## Description of the task
According to the passage on the Proto-Historical Period, which metal did human beings use first?

*** Passage for review

Proto-Historical Period

  • Human beings first began the use of metals in this period. Copper was the first metal to be used, followed by bronze, and later, iron. Along with copper, stone implements were used. This came to be known as the Chalcolithic culture, with its period being determined between 3000 and 500 BC.
    • A major part of this culture is believed to be the Harappan (Indus Valley) Civilisation, although many of its significant elements existed before its existence and after its demise as well.
      • In Uttar Pradesh, archaeological sites of this period have been found at Meerut and Saharanpur.
  • The method of mixing tin with copper to make bronze evolved in the age of the Copper-Stone Age Culture, which first gave birth to the Copper-Bronze Age Culture, and later the Bronze Age Civilisation. It is the age that represents the Harappan Civilisation.
    • This was the first urban civilisation in South Asia, whose period has been carbon dated to lie between 3500 and 1300 BC. The mature phase of this civilisation is believed to be between 2600 and 1900 BC. More than 1,400 settlements of this civilisation have been identified so far.

******
*** Supplied entries

DFT results

Q: What does mBEEF give for Cr2Ir (Cmcm, #63) (+1.5% isotropic strain within the (001) plane)?
A: The calculated band gap is 0.00 eV.

Task: estimate the r²SCAN result for SnGeO3 (P-31m, #162).
Answer: effective mass of electrons 0.50 mₑ

Q: What does r²SCAN give for HfZr3Sb2As2 (P3m1, #156)?
A: The B0 is 115 GPa.

Q: What does vdW-DF-cx give for BaSrHf2O6 (P4/mmm, #123) (remark: doubtful: it includes the strain energy of another functional's geometry)?
A: The formation energy from the elements is -3.68 eV atom⁻¹.

Task: estimate the PBEsol+DMFT result for WIrCoCu (F-43m, #216).
Answer: calculated band gap 0.00 eV

Task: estimate the HSE result for Cs2US4 (I4/mmm, #139).
Answer: B0 25 GPa

Q: What does GGA-PBEsol give for CsRhS2 (R-3m, #166)?
A: The average volume per atom is 21.6 Å^3/atom.

Task: estimate the r²SCAN result for Fe2Ni7 (P-62m, #189) (-1.2% isotropic strain within the (10-10) plane).
Answer: average volume per atom 10.7 Å^3/atom

Task: estimate the r²SCAN result for ordered Ta0.25Nb0.75C (Pm-3m, #221).
Answer: D_calc 9.393 g/cc, average distance from each atom to its closest neighbor 2.239 Å, a-axis lattice constant 4.477 Å and ⟨dNN⟩ (Nb site, 6-fold coordination) 2.239 Å

Task: estimate the PET-MAD-S 1.6 (machine-learned potential) result for Hg4Cd2SeTe5 (Cm).
Answer: B0 40 GPa

Task: estimate the HSE06+D3 result for C14H18Au2Cl4N2 (C2/m, #12) ((001) biaxial strain, ε∥ = +1.5%, ε⊥ = 0).
Answer: average distance from each atom to its closest neighbor 1.301 Å, min. Cl–1NN distance 2.285 Å and longest Cl bond length in the first coordination shell 2.759 Å

Q: What does WC give for Ba2Lu2O5 (P4/mmm, #123) (remark: doubtful)?
A: The orientationally averaged effective hole mass (harmonic average) is 1.274 mₑ.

******

## Your response
Copper.